Solution Gas: Crude oil can also have natural gas dissolved into it, known as solution gas. The pressure of the reservoirs which hold oil underground will keep the natural gas dissolved in the crude oil. As the oil is extracted and the pressure lessened, the natural gas will be released from the crude oil.

When possible, this gas is captured during the extraction process and processed to be used as fuel. That is not always an option.

Natural Gas Flare

Reasons to Flare

Flaring Off Sour Gas: The first reason flaring is used is to dispose of sour gas. Typically when there are large volumes of hydrogen sulfide in natural gas, it cannot be safely extracted.

To dispose of this gas, it is burned off. When the gas is burned, the hydrogen is converted into water and the sulfur becomes sulfur dioxide.

Well Test Flaring: Sometimes during the drilling of oil and natural gas wells, it is necessary to flare for content testing. Flaring during drilling is used as a way to determine the types of gas and oil in the well.

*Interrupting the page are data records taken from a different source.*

Relaxed structures: P63/mmc NbSe2(0001) on P6/mmm NbB2(10-11)

5 cells of NbSe2(0001) on 4 of NbB2(10-11), with [1-100] along [1-210]; the film is strained by +3.2% and −1.5% in the plane and −0.5% along its normal. The learned potential PET-MAD placed the film on the substrate, for up to three pairs of terminations. DFT then relaxed up to 6 Å on each side of the interface, with the rest of the substrate held and the rest of the film rigid, and the same atoms of each slab alone.

The interface (48 B, 34 Nb and 20 Se atoms), relaxed in r2SCAN+rVV10:
102
Lattice="6.1965 0 0 -3.0982 8.5368 0 0 0 35.84" pbc="T T F"
B 0.002 1.913 6.516
B 3.1 1.913 6.516
B -1.548 6.182 6.516
B 1.551 6.182 6.516
Nb 1.551 0.122 6.906
Nb 4.649 0.122 6.906
B 1.55 2.544 6.923
B 4.648 2.544 6.923
Nb 0.002 4.39 6.906
Nb 3.1 4.39 6.906
B 0.001 6.812 6.923
B 3.099 6.812 6.923
B 1.55 3.641 8.545
B 4.648 3.641 8.545
B 0.001 7.91 8.545
B 3.099 7.91 8.545
Nb 0.001 1.806 8.909
Nb 3.1 1.806 8.909
Nb -1.548 6.074 8.909
Nb 1.55 6.074 8.909
B 0 4.215 9.238
B 3.098 4.215 9.238
B -1.549 8.483 9.238
B 1.549 8.483 9.238
B 1.549 1.079 10.635
B 4.647 1.079 10.635
B 0 5.347 10.635
B 3.098 5.347 10.635
Nb 1.55 3.492 10.983
Nb 4.648 3.492 10.983
Nb 0.001 7.761 10.983
Nb 3.099 7.761 10.983
B 0 1.624 11.333
B 3.098 1.624 11.333
B -1.549 5.892 11.333
B 1.549 5.892 11.333
B 0 2.748 12.725
B 3.098 2.748 12.725
B -1.549 7.016 12.725
B 1.549 7.016 12.725
Nb 1.553 0.904 13.061
Nb 4.65 0.902 13.066
Nb 0.001 5.167 13.051
Nb 3.098 5.173 13.063
B 1.548 3.315 13.418
B 4.649 3.316 13.421
B 0.002 7.587 13.417
B 3.102 7.593 13.42
B 0 0.201 14.822
B 3.096 0.204 14.831
B -1.541 4.471 14.809
B 1.558 4.465 14.813
Nb 0.006 2.619 15.146
Nb 3.103 2.617 15.129
Nb -1.548 6.897 15.122
Nb 1.543 6.894 15.12
B 4.647 0.77 15.545
B 0.01 5.033 15.52
B 3.108 5.043 15.522
B 1.534 0.776 15.551
B 0.016 6.169 17.042
B 1.516 1.913 17.109
B 4.637 1.89 17.057
Nb -1.539 4.331 17.149
B 3.112 6.157 17.071
Nb 6.169 0.007 17.212
Nb 3.064 0.073 17.196
Nb 1.595 4.331 17.187
B 3.093 2.497 17.456
B 1.548 6.752 17.474
B -1.531 6.731 17.554
B -0.042 2.451 17.729
Se 2.613 0.829 19.907
Se -0.479 2.608 19.916
Se 2.394 4.381 19.874
Se 2.623 7.86 19.939
Se -0.659 6.092 19.98
Nb 1.557 2.587 21.537
Nb 4.537 4.327 21.523
Nb 4.586 0.949 21.586
Nb 1.444 6.13 21.554
Nb -1.591 7.786 21.662
Se 2.505 4.375 23.142
Se -0.523 2.673 23.157
Se -0.583 6.005 23.219
Se 2.522 7.776 23.227
Se 2.572 0.953 23.255
Se 0.519 0.952 26.191
Se 3.618 2.66 26.191
Se 0.519 4.367 26.191
Se 3.618 6.074 26.191
Se 0.519 7.782 26.191
Nb 4.672 0.954 27.823
Nb 1.574 2.661 27.823
Nb -1.524 4.369 27.823
Nb 1.574 6.076 27.823
Nb -1.524 7.784 27.823
Se 0.52 0.952 29.479
Se 3.619 2.66 29.479
Se 0.52 4.367 29.479
Se 3.619 6.074 29.479
Se 0.52 7.782 29.479

The strained slab of P63/mmc NbSe2(0001) alone (10 Nb and 20 Se atoms), relaxed in r2SCAN+rVV10:
30
Lattice="6.1965 0 0 -3.0982 8.5368 0 0 0 23.04" pbc="T T F"
Se 2.506 0.946 6.721
Se -0.594 2.656 6.721
Se 2.507 4.36 6.716
Se -0.586 6.071 6.719
Se 2.506 7.777 6.716
Nb 4.554 0.941 8.381
Nb 1.452 2.651 8.381
Nb 4.549 4.367 8.38
Nb 1.462 6.065 8.381
Nb -1.65 7.767 8.38
Se 2.504 0.942 10.022
Se -0.596 2.653 10.022
Se 2.505 4.356 10.026
Se -0.589 6.067 10.024
Se 2.504 7.774 10.027
Se 0.405 0.938 12.998
Se 3.503 2.646 12.998
Se 0.405 4.353 12.998
Se 3.504 6.061 12.998
Se 0.405 7.768 12.998
Nb 4.558 0.94 14.63
Nb 1.46 2.647 14.63
Nb 4.558 4.355 14.63
Nb 1.46 6.062 14.63
Nb -1.638 7.77 14.63
Se 0.406 0.939 16.286
Se 3.505 2.646 16.286
Se 0.406 4.353 16.286
Se 3.505 6.061 16.286
Se 0.406 7.768 16.286

Relaxed surfaces of CrO2 (P42/mnm)

Miller indices refer to the conventional cell with roughly a = 4.4 Å, c = 2.9 Å. A slab's termination, or an adsorbate's site, needn't be the most stable one. Unless it was free, the lattice is the bulk crystal's, which may come from another functional.

A (001) slab with O added as an adsorbate (12 Cr and 25 O atoms, net moment 22 μB), relaxed in RPBE with the first 18 atoms held:
37
Lattice="6.3443 0 0 0 6.3443 0 0 0 21.6375" pbc="T T F"
O 0.012 3.793 4.731
O 3.172 5.699 4.731
O 0 1.125 5.785
O 3.185 2.023 5.785
Cr 3.174 0.325 5.981
Cr 0.01 2.823 5.981
O 1.256 3.26 7.246
O 1.929 6.232 7.246
O 5.12 3.265 7.253
O 4.409 6.228 7.253
Cr 0.001 0.066 7.383
Cr 3.183 3.081 7.383
O 0.005 1.258 8.788
O 3.179 1.89 8.788
Cr 0.019 3.236 8.831
O 3.178 4.37 8.838
O 0.006 5.122 8.838
Cr 3.166 6.256 8.831
Cr 3.25 3.144 10.282
O 1.274 3.159 10.305
O 5.14 3.158 10.284
Cr 0.005 6.342 10.304
O 1.939 6.329 10.318
O 4.398 6.329 10.318
Cr 0.11 3.177 11.714
O 6.309 1.317 11.85
O 3.214 1.93 11.833
O 3.221 4.36 11.822
O 6.314 5.029 11.83
Cr 3.219 6.324 11.9
O 1.867 6.318 13.033
O 4.495 6.311 13.03
Cr 2.826 3.154 13.113
Cr 0.048 0.014 13.169
O 1.134 3.176 13.341
O 3.832 3.157 14.336
O 6.342 0.09 14.739

A (001) slab with OH added as an adsorbate (12 Cr, 1 H and 25 O atoms, net moment 23 μB), relaxed in RPBE with the first 18 atoms held:
38
Lattice="6.3443 0 0 0 6.3443 0 0 0 21.6375" pbc="T T F"
O 0.012 3.793 4.731
O 3.172 5.699 4.731
O 0 1.125 5.785
O 3.185 2.023 5.785
Cr 3.174 0.325 5.981
Cr 0.01 2.823 5.981
O 1.256 3.26 7.246
O 1.929 6.232 7.246
O 5.12 3.265 7.253
O 4.409 6.228 7.253
Cr 0.001 0.066 7.383
Cr 3.183 3.081 7.383
O 0.005 1.258 8.788
O 3.179 1.89 8.788
Cr 0.019 3.236 8.831
O 3.178 4.37 8.838
O 0.006 5.122 8.838
Cr 3.166 6.256 8.831
Cr 3.238 3.132 10.286
O 1.264 3.166 10.312
O 5.131 3.163 10.282
O 1.928 6.329 10.33
O 4.413 6.335 10.315
Cr 6.331 6.337 10.321
Cr 0.078 3.276 11.703
O 3.233 4.344 11.815
O 6.294 5.096 11.806
Cr 3.171 6.287 11.822
O 6.287 1.36 11.887
O 3.207 1.903 11.861
Cr 2.811 3.152 13.107
O 1.849 6.279 13.178
Cr 0.153 0.225 13.264
O 1.127 3.255 13.316
O 4.506 6.152 13.295
H 4.131 0.124 14.135
O 3.765 3.124 14.375
O 6.291 0.854 14.698

A (001) slab (12 Cr and 24 O atoms, net moment 24 μB), relaxed in RPBE with the first 18 atoms held:
36
Lattice="6.3443 0 0 0 6.3443 0 0 0 21.6375" pbc="T T F"
O 0.012 3.793 4.731
O 3.172 5.699 4.731
O 0 1.125 5.785
O 3.185 2.023 5.785
Cr 3.174 0.325 5.981
Cr 0.01 2.823 5.981
O 1.256 3.26 7.246
O 1.929 6.232 7.246
O 5.12 3.265 7.253
O 4.409 6.228 7.253
Cr 0.001 0.066 7.383
Cr 3.183 3.081 7.383
O 0.005 1.258 8.788
O 3.179 1.89 8.788
Cr 0.019 3.236 8.831
O 3.178 4.37 8.838
O 0.006 5.122 8.838
Cr 3.166 6.256 8.831
Cr 6.275 0 10.303
Cr 3.254 3.148 10.303
O 1.276 3.16 10.346
O 5.141 3.161 10.297
O 1.908 6.332 10.346
O 4.388 6.332 10.296
Cr 0.086 3.164 11.752
Cr 3.099 6.329 11.751
O 6.251 1.238 11.887
O 3.278 1.911 11.888
O 3.279 4.392 11.88
O 6.248 5.102 11.881
Cr 2.841 3.157 13.152
Cr 0.345 6.337 13.153
O 1.144 3.166 13.35
O 2.042 6.328 13.35
O 3.813 3.16 14.401
O 5.717 6.341 14.401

Flaring may not be necessary if the well site is close enough to a pipeline where testing occurs. This process is called in-line testing; it can happen at the processing facility.

If this is an exploratory well, flaring must be done to determine what equipment is needed to extract the gas and oil safely and properly.

Production Flaring: During the extraction of oil and gas, it may be necessary to flare for a few reasons. Sometimes chemicals, mud or fracking fluids can be contaminated with natural gas. This requires flaring to remove the gas from these waste products.

Flaring can also be necessary if drilling, production, processing or pipelining releases natural gas which cannot be processed or captured.

Environmental Impacts

Combustion of natural gas generates carbon dioxide. Some believe that carbon dioxide leads to man-made global climate change. This leads them to believe that flaring is harmful to the environment.

The truth is, scientific studies have shown that methane can be up to twenty times more harmful. Methane is the major component of natural gas; it is vented into the atmosphere.

Flaring is important because it produces less net greenhouse gases. This makes it an important part of keeping the environment cleaner, when all is said and done.